There are downsides to lowering barriers to entry in journalism, as we’ve seen with the fake news epidemic. But running a blog for several years helped me hone my writing and reporting skills while I was working in IT. I suppose if I were a few decades younger I would have been a zinester, or going further back, I would have been making underground newspapers. But the digital world makes it so trivial to get started that you really have no excuse not to publish your own stuff.
what’s the greatest piece of advice you would like to pass on?
I love this bit of advice for would-be professional writers from an interview with Neil Gaiman: “If you can do anything else, do that. You know, there are lots of other things you can do that are an awful lot more fun, pay a lot better, will let you sleep far easier.”
I don’t think of it as discouraging. It actually helped me realize that, yes, this is what I want, need, to do for a living. I also read it as permission to do something else to pay the bills. If you’re a writer, you don’t have to make your living writing. It can really suck the joy out of writing. There are other things you can do that are important or satisfying.
where can we find you online?
klintron.com, psychetect.bandcamp.com, and @klintron on Twitter
what are you reading at the moment?
Tales from the Loop by Simon Stålenhag.
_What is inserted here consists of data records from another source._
P 5.973 3.456 -3.613
P 3.986 6.876 -3.647
P 7.959 6.877 -3.643
P 5.973 -3.458 -3.507
La 5.967 -5.987 -1.812
La 3.82 -2.141 -1.691
La 8.119 -2.148 -1.689
La 2.003 1.151 -1.458
La 9.939 1.157 -1.457
La 5.966 8.053 -1.466
La 5.964 1.184 -1.448
La 3.945 4.576 -1.407
La 7.992 4.57 -1.409
O 1.969 -1.124 -0.769
O 9.97 -1.12 -0.768
O 5.972 5.732 -0.78
O 5.974 -8.075 -0.715
O 5.973 -1.186 -0.678
O 3.969 2.309 -0.725
O 7.969 2.304 -0.725
O 4.336 -4.998 -0.315
O 7.604 -4.993 -0.318

La in place of one O atom (Cu18La25O35P18Y12, charge -1, atomic moments summing to 1.5 μB), loosely relaxed in r2SCAN:
108
Lattice="5.9707 10.3412 0 5.9707 -10.3412 0 0 0 -14.8835" pbc="T T T"
La 5.973 -3.653 -14.493
O 2.119 1.083 -13.85
O 5.972 1.311 -13.858
O 4.061 4.448 -13.863
O 7.881 4.45 -13.867
O 3.831 -2.364 -13.793
O 8.114 -2.361 -13.784
O 9.823 1.084 -13.848
O 5.971 8.142 -13.841
Y 1.985 -1.156 -13.356
Y 9.961 -1.155 -13.356
La 5.972 -8.158 -13.28
Y 3.993 2.278 -13.336
Y 7.95 2.28 -13.338
La 5.971 5.732 -13.251
Y 3.583 -4.634 -13.112
Y 8.36 -4.635 -13.112
La 5.974 -0.964 -13.13
Cu 5.971 -5.652 -11.782
Cu 3.962 -2.29 -11.207
Cu 7.984 -2.29 -11.209
Cu 2.006 1.165 -11.191
Cu 9.939 1.164 -11.195
Cu 5.973 8.075 -11.181
P 5.97 -10.335 -11.106
P 3.99 -6.866 -11.113
P 7.951 -6.863 -11.117
P 5.97 -3.433 -11.058
P 3.96 0.027 -11.063
P 7.981 0.027 -11.06
Cu 5.973 1.175 -11.058
Cu 7.935 4.557 -11.053
P 4.008 6.909 -11.059
P 7.934 6.908 -11.059
P 5.97 3.433 -11.027
Cu 4.01 4.558 -11.048
La 5.973 -8.037 -8.917
La 4.01 -4.591 -8.909
La 7.936 -4.59 -8.905
La 5.971 -1.19 -8.864
La 2.002 -1.138 -8.865
La 9.94 -1.134 -8.861
La 3.958 2.302 -8.85
La 7.986 2.303 -8.851
La 5.975 5.731 -8.836
O 5.971 -5.754 -8.204
O 3.968 -2.293 -8.161
O 7.975 -2.297 -8.159
O 1.979 1.147 -8.165
O 5.972 1.141 -8.19
O 9.967 1.15 -8.165
O 3.974 4.603 -8.167
O 7.969 4.603 -8.166
O 5.967 8.05 -8.175
O 5.975 -8.158 -6.426
O 3.887 -4.552 -6.42
O 8.059 -4.552 -6.416
O 5.972 -1.254 -6.429
O 2.084 -1.099 -6.408
O 9.854 -1.095 -6.406
O 3.89 2.345 -6.419
O 8.051 2.342 -6.419
O 5.972 5.625 -6.408
Y 3.995 -2.305 -5.907
Y 7.944 -2.307 -5.903
Y 1.984 1.149 -5.903
Y 9.96 1.153 -5.902
Y 3.976 4.592 -5.9
Y 7.966 4.591 -5.901
La 5.966 -5.736 -5.833
La 5.968 1.138 -5.829
La 5.967 8.041 -5.81
Cu 5.971 -8.078 -3.809
Cu 3.952 -4.603 -3.813
Cu 7.987 -4.602 -3.815
Cu 2.004 -1.15 -3.764
Cu 9.934 -1.148 -3.761
Cu 3.98 2.289 -3.765
Cu 7.96 2.287 -3.766
P 5.972 -3.442 -3.747
Cu 5.97 -1.162 -3.73
P 3.981 -0.013 -3.684
P 7.96 -0.011 -3.681
P 2.023 3.415 -3.729
P 5.973 3.435 -3.678
P 9.922 3.413 -3.735
Cu 5.969 5.71 -3.748
P 3.986 6.869 -3.686
P 7.958 6.868 -3.687
P 5.973 10.333 -3.682
La 5.957 -5.779 -1.764
La 3.932 -2.305 -1.567
La 8.006 -2.31 -1.565
La 2.007 1.137 -1.444
La 5.966 1.114 -1.443
La 9.936 1.144 -1.447
La 3.958 4.577 -1.433
La 7.981 4.573 -1.438
La 5.967 8.048 -1.437
O 5.973 5.733 -0.766
O 5.976 -8.06 -0.736
O 5.978 -1.194 -0.663
O 1.962 -1.137 -0.726
O 9.978 -1.136 -0.723
O 3.982 2.257 -0.739
O 7.96 2.25 -0.741
O 3.968 -4.747 -0.563
O 7.983 -4.745 -0.56

La in place of one O atom (Cu18La25O35P18Y12, charge -3, atomic moments summing to 0.8 μB), loosely relaxed in r2SCAN:
108
Lattice="5.9707 10.3412 0 5.9707 -10.3412 0 0 0 -14.8835" pbc="T T T"
La 5.97 -3.67 -14.441
O 5.97 1.312 -13.87
O 4.076 4.366 -13.875
O 7.861 4.365 -13.887
O 2.106 1.089 -13.843
O 9.835 1.088 -13.838
O 5.973 8.214 -13.822
O 3.918 -2.328 -13.743
O 8.026 -2.327 -13.729
Y 2.005 -1.185 -13.379
Y 9.941 -1.188 -13.376
La 5.975 -8.16 -13.273
Y 3.989 2.256 -13.349
Y 7.953 2.256 -13.35
La 5.969 5.8 -13.291
Y 3.459 -4.592 -13.155
Y 8.484 -4.59 -13.153
La 5.973 -0.93 -13.142
Cu 5.97 -5.622 -11.844
Cu 3.963 -2.287 -11.223
Cu 7.986 -2.286 -11.231
Cu 2.009 1.176 -11.197
Cu 9.935 1.173 -11.199
Cu 5.975 8.092 -11.175
P 5.97 -10.32 -11.08
P 3.988 -6.85 -11.111
P 7.949 -6.844 -11.108
P 5.972 -3.426 -11.066
P 3.962 0.034 -11.054
Cu 5.972 1.185 -11.051
Cu 4.019 4.562 -11.057
Cu 7.927 4.561 -11.061
P 7.977 0.034 -11.049
P 5.971 3.44 -11.001
P 4.016 6.919 -11.034
P 7.927 6.917 -11.036
La 5.971 -8.028 -8.928
La 4.003 -4.585 -8.925
La 7.944 -4.584 -8.922
La 5.972 -1.195 -8.867
La 2.006 -1.133 -8.867
La 9.939 -1.133 -8.865
La 3.959 2.307 -8.85
La 7.989 2.31 -8.852
La 5.973 5.735 -8.844
O 5.971 -5.75 -8.211
O 3.972 -2.286 -8.158
O 7.971 -2.289 -8.157
O 5.973 1.139 -8.182
O 1.977 1.157 -8.16
O 9.968 1.157 -8.16
O 3.973 4.597 -8.157
O 7.969 4.598 -8.157
O 5.971 8.056 -8.172
O 3.889 -4.548 -6.45
O 5.972 -8.152 -6.431
O 8.056 -4.548 -6.445
O 5.971 -1.258 -6.424
O 2.088 -1.092 -6.421
O 9.855 -1.094 -6.419
O 3.89 2.342 -6.416
O 8.053 2.342 -6.416
O 5.97 5.627 -6.414
Y 3.986 -2.312 -5.9
Y 7.953 -2.311 -5.899
Y 1.981 1.15 -5.902
Y 9.959 1.15 -5.903
Y 3.97 4.598 -5.897
Y 7.969 4.599 -5.899
La 5.968 -5.726 -5.847
La 5.967 1.139 -5.821
La 5.972 8.04 -5.815
Cu 5.97 -8.08 -3.813
Cu 7.982 -4.601 -3.751
P 5.972 -3.445 -3.754
Cu 2 -1.16 -3.753
Cu 9.941 -1.157 -3.754
Cu 3.978 2.284 -3.758
Cu 7.962 2.282 -3.761
P 9.923 3.414 -3.752
Cu 3.956 -4.602 -3.746
Cu 5.971 -1.176 -3.733
P 3.979 -0.027 -3.683
P 7.966 -0.027 -3.687
P 2.02 3.414 -3.748
P 5.972 3.43 -3.693
Cu 5.969 5.707 -3.739
P 3.985 6.866 -3.712
P 7.959 6.865 -3.712
P 5.974 10.33 -3.705
La 5.964 -5.809 -1.769
La 3.906 -2.328 -1.547
La 8.035 -2.333 -1.537
La 5.967 1.104 -1.457
La 2.007 1.141 -1.439
La 9.93 1.14 -1.443
La 3.942 4.592 -1.412
La 7.991 4.589 -1.421
La 5.967 8.015 -1.4
O 3.986 2.224 -0.759
O 7.965 2.22 -0.76
O 5.972 5.688 -0.812
O 5.972 -8.067 -0.727
O 5.982 -1.256 -0.659
O 1.958 -1.102 -0.739
O 9.981 -1.099 -0.737
O 4.046 -4.773 -0.509
O 7.898 -4.765 -0.509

It’s mostly an art book, but there are these fantastic little text pieces in it. I love how much story Stålenhag compresses into his 250 word vignettes.
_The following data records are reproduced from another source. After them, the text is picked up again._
Si -0.031 -14.006 -5.397
Si 1.089 -3.797 -5.39
Si -3.356 -7.744 -4.976
Si 3.356 -7.747 -4.972
Si 4.48 -5.679 -4.854
Si -2.225 -5.68 -4.845
Si -1.119 -19.739 -4.361
Si -0.009 -9.564 -4.401
Si 0.004 -17.685 -4.218
Si 1.118 -7.485 -4.229
Si -3.354 -11.394 -3.776
Si 3.321 -11.391 -3.739
Si -2.239 -9.318 -3.624
Si 4.466 -9.325 -3.614
Si -0.005 -13.231 -3.16
Si 1.125 -3.051 -3.178
Si -5.593 -11.155 -3.039
Si 1.084 -11.12 -3.026
Ge -3.373 -15.068 -2.595
Ge -2.26 -4.861 -2.592
Si -2.229 -12.965 -2.427
Si 4.513 -12.96 -2.437
Si 0.011 -16.943 -1.999
Si 1.151 -6.717 -1.992
Si 1.06 -14.867 -1.831
Si 2.204 -4.633 -1.842
Si -2.283 -8.59 -1.378
Si 4.433 -8.618 -1.366
Ge -2.242 -16.726 -1.193
Ge -1.11 -6.514 -1.202
Si -5.559 -10.384 -0.805
Si 1.082 -10.332 -0.844
Si -4.478 -8.311 -0.636
Si 2.207 -8.31 -0.642
Si -2.205 -12.319 -0.162
Si -1.031 -2.146 -0.2
Ge -7.808 -10.22 -0.015
Ge -1.132 -10.171 -0.014

Cd in place of one Ge atom (CdGe11Si52, atomic moments summing to 1 μB), relaxed in r2SCAN:
64
Lattice="3.3583 -1.1066 -9.6276 5.5954 -10.1928 0.0001 -7.8324 -10.1933 0.0003" pbc="T T T"
Ge 3.357 -1.123 -9.621
Ge -2.301 -15.274 -9.161
Ge 4.463 -15.273 -9.184
Ge -1.122 -13.13 -9.04
Ge 5.597 -13.113 -9.025
Si 1.131 -17.099 -8.552
Si 2.222 -6.9 -8.533
Si 2.205 -15.012 -8.449
Si 3.291 -4.809 -8.422
Si -1.118 -8.746 -7.978
Si 5.599 -8.747 -7.973
Si -1.097 -16.877 -7.841
Si 0.001 -6.677 -7.796
Si 2.235 -10.55 -7.335
Si -4.481 -10.547 -7.344
Si -3.341 -8.49 -7.212
Si 3.366 -8.482 -7.225
Si -1.12 -12.391 -6.749
Si 5.594 -12.39 -6.733
Si -0.003 -10.317 -6.609
Si 6.713 -10.32 -6.607
Ge 2.234 -14.236 -6.181
Ge 3.322 -4.03 -6.154
Si -3.345 -12.126 -6.015
Si 3.37 -12.122 -6.013
Si -1.081 -16.111 -5.613
Si -0.001 -5.905 -5.563
Si -0.03 -13.995 -5.417
Si 1.061 -3.802 -5.374
Si 3.352 -7.755 -4.97
Si -3.35 -7.738 -4.981
Si 4.525 -5.731 -4.984
Si -2.228 -5.678 -4.842
Si -1.11 -19.766 -4.367
Si -0.011 -9.559 -4.367
Si 0.019 -17.694 -4.239
Si 1.118 -7.484 -4.21
Si -3.364 -11.391 -3.776
Si 3.352 -11.376 -3.777
Si -2.246 -9.317 -3.625
Si 4.487 -9.321 -3.626
Si 0.037 -13.216 -3.187
Si 1.046 -3.041 -3.142
Si -5.604 -11.18 -3.026
Si 1.136 -11.135 -3.042
Cd -3.431 -15.047 -2.59
Ge -2.249 -4.879 -2.589
Si -2.127 -12.866 -2.44
Si 4.439 -12.944 -2.429
Si 0.072 -16.968 -2
Si 1.089 -6.757 -1.96
Si 1.088 -14.852 -1.853
Si 2.064 -4.656 -1.811
Si -2.282 -8.631 -1.372
Si 4.44 -8.618 -1.379
Ge -2.131 -16.812 -1.154
Ge -1.147 -6.55 -1.184
Si -5.588 -10.412 -0.798
Si 1.143 -10.403 -0.797
Si -4.473 -8.355 -0.612
Si 2.232 -8.322 -0.619
Si -2.226 -12.32 -0.167
Si -1.122 -2.123 -0.166
Ge -1.11 -10.195 0.001

Cd in place of one Ge atom (CdGe11Si52, charge +2), relaxed in r2SCAN:
64
Lattice="3.3583 -1.1066 -9.6276 5.5954 -10.1928 0.0001 -7.8324 -10.1933 0.0003" pbc="T T T"
Ge -4.466 -11.31 -9.615
Ge 4.475 -15.272 -9.187
Ge -2.298 -15.269 -9.14
Ge -1.13 -13.123 -9.043
Ge 5.59 -13.109 -9.016
Si 1.123 -17.077 -8.556
Si 2.216 -6.9 -8.528
Si 2.227 -15.007 -8.447
Si 3.297 -4.813 -8.419
Si 5.604 -8.755 -7.964
Si -1.115 -8.739 -7.986
Si -1.101 -16.885 -7.845
Si 0 -6.673 -7.795
Si 2.231 -10.561 -7.318
Si -4.489 -10.541 -7.348
Si -3.332 -8.499 -7.224
Si 3.375 -8.475 -7.236
Si -1.111 -12.391 -6.75
Si 5.599 -12.395 -6.727
Si -0.006 -10.314 -6.616
Si 6.713 -10.328 -6.6
Ge 2.248 -14.242 -6.179
Ge 3.321 -4.019 -6.129
Si -3.332 -12.125 -6.027
Si 3.382 -12.131 -6.008
Si -1.054 -16.112 -5.612
Si 0.001 -5.909 -5.563
Si -0.013 -13.996 -5.43
Si 1.056 -3.81 -5.366
Si -3.347 -7.744 -4.995
Si 4.549 -5.746 -5.023
Si 3.347 -7.764 -4.94
Si -2.219 -5.686 -4.838
Si -1.102 -19.772 -4.367
Si -0.004 -9.568 -4.368
Si 0.029 -17.709 -4.245
Si 1.111 -7.484 -4.21
Si -3.381 -11.41 -3.783
Si 3.361 -11.393 -3.767
Si -2.234 -9.332 -3.632
Si 4.498 -9.339 -3.631
Si 0.068 -13.223 -3.199
Si 1.047 -3.049 -3.133
Si -5.608 -11.192 -3.024
Si 1.148 -11.129 -3.042
Cd -3.459 -15.036 -2.595
Ge -2.244 -4.89 -2.585
Si -2.079 -12.85 -2.453
Si 4.44 -12.96 -2.414
Si 0.076 -16.95 -2.022
Si 1.081 -6.779 -1.951
Si 1.103 -14.848 -1.85
Si 2.046 -4.672 -1.787
Si -2.295 -8.627 -1.383
Si 4.412 -8.621 -1.394
Ge -1.147 -6.548 -1.182
Ge -2.106 -16.856 -1.129
Si -5.594 -10.408 -0.807
Si 1.139 -10.415 -0.794
Si -4.482 -8.355 -0.611
Si 2.221 -8.328 -0.608
Si -2.245 -12.341 -0.162
Si -1.131 -2.113 -0.154
Ge -1.113 -10.187 -0.018

Cd in place of one Ge atom (CdGe11Si52, charge +4), relaxed in r2SCAN:
64
Lattice="3.3583 -1.1066 -9.6276 5.5954 -10.1928 0.0001 -7.8324 -10.1933 0.0003" pbc="T T T"
Ge -4.453 -11.301 -9.613
Ge 4.476 -15.271 -9.189
Ge -2.234 -15.252 -9.143
Ge -1.123 -13.084 -9.033
Ge 5.59 -13.117 -9.03
Si 1.113 -17.059 -8.497
Si 2.22 -6.899 -8.541
Si 3.287 -4.812 -8.46
Si 2.23 -14.997 -8.433
Si 5.596 -8.754 -7.96
Si -1.118 -8.741 -7.98
Si -1.126 -16.885 -7.794
Si -0.006 -6.678 -7.802
Si -4.496 -10.532 -7.35
Si 2.219 -10.561 -7.316
Si 3.372 -8.488 -7.25
Si -3.332 -8.501 -7.207
Si 5.596 -12.386 -6.752
Si -1.121 -12.382 -6.743
Si -0.012 -10.316 -6.618
Si 6.712 -10.327 -6.606
Ge 2.232 -14.239 -6.169
Ge 3.326 -4.011 -6.18
Si -3.338 -12.117 -6.036
Si 3.378 -12.138 -6.018
Si -0.011 -5.914 -5.578
Si -1.08 -16.098 -5.549
Si -0.037 -13.987 -5.419
Si 1.05 -3.821 -5.421
Si 3.321 -7.796 -4.96
Si -3.36 -7.745 -4.98
Si 4.47 -5.759 -5.028
Si -2.229 -5.694 -4.843
Si -1.118 -19.767 -4.377
Si -0.008 -9.582 -4.376
Si 0.008 -17.712 -4.218
Si 1.101 -7.503 -4.236
Si -3.399 -11.384 -3.801
Si 3.372 -11.398 -3.786
Si -2.225 -9.326 -3.626
Si 4.496 -9.342 -3.631
Si 0.027 -13.236 -3.185
Si 1.107 -3.031 -3.209
Si -5.607 -11.158 -3.031
Si 1.155 -11.139 -3.041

what are you listening to at the moment?
Ellen Alien’s Nost
Mika Vainio’s Reat
Alessandro Cortini & Merzbow’s self-titled album
Nancy Sinatra and Lee Hazlewood’s Nancy & Lee
anything else we should know?
I think I’ve blabbed on enough for now.
any suggestions for who we should interview next?
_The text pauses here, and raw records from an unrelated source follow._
Si -15.612 0.69 6.704
Si -10.226 0.69 6.704
Si -4.839 0.69 6.704
Si -12.919 3.291 6.7
Si -7.533 3.291 6.701
Si -2.146 3.291 6.702
Zr -12.919 0.69 7.185
Zr -7.532 0.69 7.185
Zr -2.145 0.69 7.186
Zr -15.612 3.291 7.185
Zr -10.226 3.291 7.186
Zr -4.839 3.291 7.185
Si -14.267 1.99 9.297
Si -11.571 1.99 9.293
Si -8.88 1.99 9.297
Si -6.185 1.99 9.292
Si -3.493 1.99 9.297
Si -0.798 1.99 9.293
Si -14.265 4.591 9.292
Si -11.573 4.591 9.297
Si -8.879 4.591 9.293
Si -6.186 4.591 9.297
Si -3.492 4.591 9.292
Si -0.799 4.591 9.298
Zr -15.612 0.689 11.421
Zr -10.226 0.689 11.421
Zr -4.839 0.689 11.421
Zr -12.919 3.29 11.421
Zr -7.532 3.29 11.421
Zr -2.146 3.29 11.421
Si -12.917 0.688 12.197
Si -7.53 0.688 12.197
Si -2.143 0.688 12.197
Si -15.61 3.289 12.197
Si -10.223 3.289 12.197
Si -4.837 3.289 12.197
Si -14.262 1.991 13.724
Si -8.875 1.991 13.724
Si -3.489 1.991 13.724
Si -11.569 4.592 13.724
Si -6.182 4.592 13.724
Si -0.795 4.592 13.724
Zr -11.571 1.991 14.503
Zr -6.184 1.991 14.503
Zr -0.797 1.991 14.503
Zr -14.264 4.592 14.503
Zr -8.877 4.592 14.503
Zr -3.49 4.592 14.503
Si -15.606 0.692 16.645
Si -12.919 0.694 16.647
Si -10.219 0.692 16.645
Si -7.532 0.694 16.647
Si -4.832 0.692 16.645
Si -2.145 0.694 16.647
Si -15.612 3.295 16.647
Si -12.912 3.293 16.645
Si -10.225 3.295 16.647
Si -7.526 3.293 16.645
Si -4.839 3.295 16.647
Si -2.139 3.293 16.645
Zr -14.266 1.992 18.751
Zr -8.879 1.992 18.751
Zr -3.492 1.992 18.751
Zr -11.572 4.593 18.751
Zr -6.186 4.593 18.751
Zr -0.799 4.593 18.751
Si -11.573 1.992 19.262
Si -6.186 1.992 19.262
Si -0.799 1.992 19.262
Si -14.266 4.593 19.262
Si -8.88 4.593 19.262
Si -3.493 4.593 19.262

Laurie Pennie, journalist and fiction writer.
Kaleb Hortonm, writer of, well, stuff.
Deb Chachra, materials scientist and newsletterist extraordinair.
Vincent and Meguey Baker, the duo behind the groundbreaking RPG Apocalypse World.
Jason Morningstar, story game designer and publisher.
Avery Alder, designer of the RPG/story games like Monsterhearts, Abnormal, and Brave Sparrow.